Most APSU seniors were in kindergarten when Myspace and Facebook launched. Today’s college students have grown up in a world of social media influence. Social media tends to be a divisive topic especially between generations. However, each generation has something that sets them apart from the previous generation and the ones that come after. The presence of social media in our lives is not any different from the effects of the television when it was first invented. The generational gap between parents who grew up without television because it didn’t exist and their children or grandchildren who do not remember a time without it is comparable to the social media gap. A popular fearmongering surrounding the television was that it would melt children’s brains if they watched it too often or sat too closely to it. Similar fearmongering exists about social media. An example of this is illustrations of people all staring at their phones missing something deemed worthy of attention, like nature.

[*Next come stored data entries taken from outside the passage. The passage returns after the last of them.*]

Relaxed point defects in N2MgLi4 (C2/m)

Each is one defect in a periodic cell, named by the atoms that it adds and removes. Nearby atoms may have rearranged, and its site needn't be the most stable one. Unless it was free, the lattice is the bulk crystal's, which may come from another functional.

N in place of one Mg atom (Li48Mg11N25, charge +3), loosely relaxed in r2SCAN:
84
Lattice="5.7534 -5.3821 6.0743 5.7534 5.3821 6.0743 -7.7084 -5.3821 6.191" pbc="T T T"
Li 1.154 -0.339 3.24
Li -1.13 -1.893 3.8
N 0.845 -1.972 4.231
Li 2.485 1.546 4.64
Li 2.671 -1.938 4.733
Li -4.051 -3.507 4.848
N 4.585 -1.832 4.922
N 4.419 1.688 4.859
N -2.074 -3.517 4.991
Mg 0.078 -3.607 5.311
Li 4.077 3.534 5.326
Li 4.239 -3.632 5.655
Li 4.073 -0.08 5.727
Li -2.435 -1.79 5.805
Li 0.522 -1.135 5.991
Li 0.847 -5.41 6.918
Mg 4.838 -5.519 7.012
Mg 4.716 1.814 7.016
Mg 4.815 -1.834 7.112
Mg -1.847 -3.583 7.166
N -6.531 -5.442 7.416
N 0.252 -3.656 7.417
Li 2.148 -3.277 7.445
N 0.275 0.037 7.529
Li 2.151 0.095 7.535
Li -4.596 -5.435 7.67
N 4.023 -3.685 7.816
N -2.717 -1.746 7.836
N 4.006 0.012 7.886
N 3.967 3.567 7.927
N -2.698 -5.36 7.967
Li 6.116 -3.68 8.172
Li 6.019 0.073 8.189
Li 6.177 3.417 8.209
Li -0.146 -1.853 8.266
Li -0.707 -5.273 8.55
Li 3.245 -5.426 8.698
Li -3.394 -7.31 9.126
Li -3.352 -3.576 9.07
Li 3.264 -1.378 9.109
Li 7.261 -1.363 9.127
Li 3.339 1.904 9.073
Li 7.076 1.701 9.237
Li 0.518 -7.027 9.317
Li 0.49 -3.638 9.406
Li 0.479 -0.013 9.487
Li 4.094 -3.308 9.722
Li -2.123 -1.731 9.797
Li 4.515 0.249 9.901
Li -2.544 -5.454 10.031
N 6.563 0.006 10.363
N -0.165 -9.008 10.537
N -0.105 -5.413 10.523
N 5.992 -4.1 10.46
N -0.195 -1.84 10.488
N 5.134 -4.935 10.81
N 3.91 -5.2 10.851
N 10.343 -0.035 10.924
Li 1.713 -5.359 11.023
Li 1.639 -1.853 10.954
N 3.587 -1.822 11.047
Li 8.379 0.105 10.981
Mg -1.017 -7.22 11.276
Mg -1.091 -3.639 11.263
Mg 5.608 -1.528 11.311
Mg -1.013 -0.036 11.309
Li 3.119 0.028 11.784
Li 3.172 -3.501 11.976
Li 6.127 -3.764 12.582
Li -0.276 -1.842 12.646
Li -0.24 -9.029 12.678
Li -0.285 -5.42 12.683
N 6.003 -1.884 13.338
Mg 3.874 -1.762 13.317
N -0.844 -3.637 13.401
Li 7.924 -2.066 13.415
Li 1.187 -7.265 13.514
N -0.766 -7.226 13.484
Mg 4.012 -5.362 13.625
Li 1.105 -3.607 13.625
N 3.003 -3.596 13.975
Li 5.45 -3.528 14.604
Li 2.184 -5.436 15.187
Li 3.479 -3.681 16.044

N in place of one Mg atom (Li48Mg11N25, charge -1, atomic moments summing to 1.3 μB), loosely relaxed in r2SCAN:
84
Lattice="5.7534 -5.3821 6.0743 5.7534 5.3821 6.0743 -7.7084 -5.3821 6.191" pbc="T T T"
Li 0.623 -1.782 2.191
Li 0.986 -0.004 3.61
Li -1.159 -1.696 3.762
N 0.835 -1.947 4.21
Li 2.629 -1.791 4.712
Li 2.63 1.78 4.718
Li -4.052 -3.501 4.775
N 4.562 -1.786 4.904
N 4.565 1.777 4.905
N -2.138 -3.566 5.013
Mg 0.014 -3.595 5.222
Li 4.16 -3.598 5.55
Li 4.16 3.589 5.548
Li 4.124 -0.005 5.7
Li -2.535 -1.759 5.774
Li 0.316 -1.162 5.961
Li 0.773 -5.385 6.704
Mg 4.835 -5.386 7.081
Mg 4.846 -1.839 7.076
Mg 4.845 1.831 7.076
Mg -1.884 -3.571 7.168
Li 2.091 -3.238 7.336
N -6.535 -5.383 7.356
N 0.205 -3.638 7.367
N 0.38 -0.005 7.586
Li 2.232 -0.001 7.575
Li -4.675 -5.382 7.829
N 3.958 -3.602 7.832
N 3.958 3.595 7.832
N -2.729 -1.754 7.896
N 4.107 -0.004 7.915
N -2.758 -5.392 7.95
Li 6.379 -3.609 8.266
Li -0.097 -1.855 8.332
Li -0.72 -5.394 8.379
Li 6.063 -0.005 8.435
Li 3.026 -5.385 8.654
Li -3.351 -7.234 9.117
Li -3.359 -3.517 9.12
Li 3.483 -1.829 9.092
Li 3.488 1.822 9.096
Li 0.418 -7.017 9.324
Li 0.416 -3.768 9.321
Li 7.128 -1.759 9.273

Technology will not melt our brains or strip our humanity from us. It only reframes what is evident about people in a different package. Social media is simply a tool and can be justly used or abused. Anything in excess is dangerous, even oxygen. Some cite their concerns over social media with the weight of constant comparison and the fear of missing out on impressionable minds. These are all valid concerns, but humans have always compared themselves to each other. It is just more immediate. In the past, the fear of missing out may have come from hearing people at school or work talking about their weekend. It was delayed, but the feelings have existed for a long time now. We should still address this, but social media did not cause it.

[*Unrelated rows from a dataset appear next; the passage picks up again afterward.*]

C -0.002 5.326 1.891
C 3.074 5.326 1.891
C 6.15 5.326 1.891
C 1.536 7.99 1.891
Si 7.688 -4.441 2.509
Si 3.074 -1.777 2.509
Si 6.15 -1.777 2.509
Si 1.536 0.887 2.51
Si 4.612 0.887 2.51
Si 7.688 0.887 2.509
Si -0.002 3.55 2.509
Si 3.074 3.55 2.51
Si 6.15 3.55 2.509
Si 1.536 6.214 2.509
Si 4.612 6.214 2.509
Si -0.002 8.878 2.509
C 7.687 -4.442 4.396
C 3.073 -1.778 4.397
C 6.149 -1.778 4.396
C 1.535 0.886 4.397
C 4.611 0.886 4.397
C 7.687 0.886 4.396
C -0.003 3.55 4.396
C 3.073 3.55 4.397
C 6.149 3.55 4.396
C 1.535 6.213 4.396
C 4.611 6.213 4.396
C -0.003 8.877 4.396
Si 6.148 -3.554 5.021
Si 1.535 -0.891 5.022
Si 4.611 -0.891 5.022
Si 7.686 -0.89 5.022
Si -0.004 1.774 5.022
Si 3.073 1.774 5.022
Si 6.149 1.774 5.022
Si 1.534 4.438 5.022
Si 4.611 4.438 5.022
Si 7.687 4.438 5.022
Si -0.003 7.101 5.021
Si 3.073 7.101 5.022
C 6.148 -3.554 6.912
C 1.535 -0.892 6.915
C 4.61 -0.892 6.915
C 7.685 -0.89 6.915
C -0.004 1.774 6.915
C 3.072 1.773 6.915
C 6.149 1.774 6.915
C 1.533 4.437 6.915
C 4.611 4.438 6.915
C 7.687 4.438 6.915
C -0.004 7.101 6.912
C 3.072 7.1 6.915
Si 7.684 -4.441 7.533
Si 3.072 -1.781 7.533
Si 6.148 -1.781 7.533
Si 1.533 0.885 7.532
Si 4.611 0.885 7.532
Si 7.688 0.886 7.533
Si -0.006 3.55 7.533
Si 3.072 3.55 7.532
Si 6.15 3.55 7.533
Si 1.533 6.214 7.533
Si 4.612 6.214 7.533
Si -0.003 8.875 7.533
C 7.683 -4.441 9.42
C 3.073 -1.782 9.421
C 6.15 -1.782 9.42
C 1.532 0.884 9.419
C 4.614 0.884 9.419
C 7.691 0.887 9.42
C -0.006 3.551 9.421
C 3.073 3.553 9.419
C 6.152 3.551 9.421
C 1.532 6.216 9.42
C 4.614 6.216 9.42
C -0.004 8.873 9.42
Si -0.013 -0.008 10.039
Si 3.073 -0.007 10.037
Si 6.159 -0.008 10.039
Si 1.531 2.664 10.037
Si 4.615 2.664 10.037
Si 3.073 5.337 10.039
Si 4.612 -2.665 10.053
Si 7.687 -2.667 10.054
Si 7.687 2.66 10.053
Si -0.001 5.326 10.053
Si 6.148 5.326 10.053
Si 1.534 7.99 10.054
C -0.018 -0.011 11.924
C 3.074 -0.007 11.929
C 6.167 -0.011 11.924
C 1.532 2.665 11.929
C 4.617 2.665 11.929
C 3.074 5.345 11.924
C 4.614 -2.663 11.952
C 7.689 -2.668 11.952
C 7.687 2.66 11.952
C 0.001 5.327 11.952
C 6.148 5.326 11.952
C 1.535 7.992 11.952
Si 1.521 0.878 12.501
Si 4.628 0.878 12.501
Si 3.075 3.568 12.501
Si 7.687 -4.443 12.574
Si 3.074 -1.778 12.573
Si 6.153 -1.777 12.574
Si 7.69 0.885 12.574
Si -0.002 3.551 12.573
Si 6.151 3.551 12.573
Si 1.538 6.216 12.574
Si 4.611 6.216 12.574
Si -0.004 8.878 12.574
C 1.459 0.842 14.363
C 4.69 0.842 14.364
C 3.075 3.64 14.364
C 7.688 -4.444 14.468
C 3.075 -1.775 14.468
C 6.154 -1.775 14.468
C 7.69 0.884 14.468
C 0.001 3.55 14.468
C 6.149 3.55 14.468
C 1.54 6.217 14.468
C 4.611 6.217 14.468
C -0.004 8.879 14.468
Se 3.075 1.775 15.014
Si 6.151 -3.552 15.107
Si 1.536 -0.913 15.113
Si 4.614 -0.913 15.113
Si 7.688 -0.888 15.111
Si -0.022 1.786 15.113
Si 6.172 1.786 15.113
Si 7.69 4.439 15.111
Si 1.517 4.452 15.113
Si 4.633 4.452 15.113
Si -0.001 7.103 15.107
Si 3.075 7.102 15.111
C 6.151 -3.552 16.99
C 1.545 -0.879 16.995
C 4.606 -0.879 16.995
C 7.688 -0.888 16.995
C 0.011 1.777 16.995
C 6.139 1.776 16.995
C 1.542 4.429 16.995
C 4.608 4.428 16.995
C 7.69 4.44 16.995
C -0.001 7.103 16.99
C 3.075 7.102 16.995
C 3.076 1.776 17.522
Si 4.613 -2.662 17.633
Si 7.692 -2.666 17.633
Si 0.004 0.002 17.638
Si 6.147 0.002 17.638
Si 7.686 2.661 17.632
Si 0.002 5.326 17.633
Si 3.075 5.322 17.638
Si 6.148 5.326 17.633
Si 1.537 7.994 17.633
Si 3.075 -0.003 17.719
Si 1.535 2.665 17.719
Si 4.616 2.665 17.718
C 4.616 -2.672 19.523
C 7.681 -2.663 19.523
C 0.005 0.003 19.531
C 6.145 0.003 19.531
C 7.697 2.665 19.523
C -0.006 5.333 19.523
C 3.075 5.32 19.531
C 6.157 5.333 19.523
C 1.534 7.983 19.523
C 3.075 -0.071 19.596
C 1.476 2.698 19.596
C 4.674 2.698 19.595
Si 3.075 1.775 20.06
Si 6.151 -3.552 20.154
Si 1.534 -0.905 20.184
Si 4.616 -0.905 20.184
Si 7.686 -0.887 20.156
Si -0.017 1.781 20.184
Si 6.167 1.781 20.184
Si 7.692 4.441 20.156
Si 1.524 4.45 20.184
Si 4.626 4.45 20.184
Si -0.001 7.103 20.154
Si 3.075 7.1 20.156
C 6.151 -3.553 22.048
C 3.074 1.775 22.02
C -0.001 7.103 22.048
C 1.526 -0.894 22.067
C 4.624 -0.893 22.067
C 7.693 -0.891 22.05
C -0.011 1.768 22.067
C 6.16 1.768 22.067
C 7.684 4.436 22.05
C 1.538 4.451 22.067
C 4.611 4.451 22.067
C 3.075 7.107 22.05
Si 4.615 -2.665 22.678
Si 7.687 -2.666 22.678
Si -0.008 -0.005 22.683
Si 3.075 0.009 22.661
Si 6.157 -0.004 22.683
Si 1.545 2.658 22.661
Si 4.604 2.658 22.66
Si 7.69 2.661 22.678
Si -0.001 5.329 22.678
Si 3.075 5.334 22.683
Si 6.15 5.329 22.678
Si 1.535 7.99 22.678
C 4.613 -2.667 24.563
C 7.686 -2.664 24.563
C -0.004 -0.002 24.567
C 3.075 0 24.555
C 6.153 -0.002 24.567
C 1.537 2.663 24.555
C 4.612 2.663 24.555
C 7.691 2.664 24.563
C -0.003 5.328 24.563
C 3.075 5.329 24.567
C 6.152 5.328 24.563
C 1.536 7.988 24.563
Si 7.689 -4.44 25.191
Si 3.075 -1.775 25.185
Si 6.15 -1.777 25.191
Si 1.538 0.888 25.184
Si 4.611 0.888 25.184
Si 7.688 0.888 25.191
Si 3.075 3.549 25.184
Si 0 3.55 25.185
Si 6.149 3.55 25.185
Si 1.536 6.214 25.191
Si 4.613 6.214 25.191
Si -0.001 8.878 25.191
C 7.689 -4.44 27.083
C 3.075 -1.776 27.08
C 6.15 -1.777 27.083
C 1.537 0.887 27.079
C 4.613 0.887 27.079
C 7.689 0.888 27.083
C -0.001 3.551 27.08
C 3.075 3.551 27.079
C 6.151 3.551 27.079
C 1.536 6.215 27.083
C 4.613 6.215 27.083
C -0.001 8.878 27.083
Si 4.612 -2.665 27.7
Si 7.689 -2.664 27.7
Si 0 0 27.699
Si 3.075 0 27.698
Si 6.15 0 27.699
Si 1.537 2.663 27.698
Si 4.612 2.663 27.698
Si 7.688 2.663 27.7
Si -0.001 5.326 27.7
Si 3.075 5.326 27.699
Si 6.151 5.326 27.7
Si 1.537 7.991 27.7
C 4.612 -2.665 29.587
C 7.689 -2.665 29.587
C -0.001 -0.001 29.587
C 3.075 -0.001 29.586
C 6.15 -0.001 29.587
C 1.537 2.663 29.586
C 4.613 2.663 29.586
C 7.688 2.663 29.587
C -0.001 5.326 29.587
C 3.075 5.326 29.587
C 6.151 5.326 29.587
C 1.537 7.991 29.587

The qualities in humans that social media seems to exaggerate are not new. Social media is an interpretation of real life, not so different from a book or a film. It has a constantly changing plotline and an infinite amount of characters. The good and the bad are neatly compacted within a website or an app. Social media has a way of making things larger or smaller than they are in real life. It’s easy to blame something new for our problems, but you can’t blame the mirror for showing you what you look like.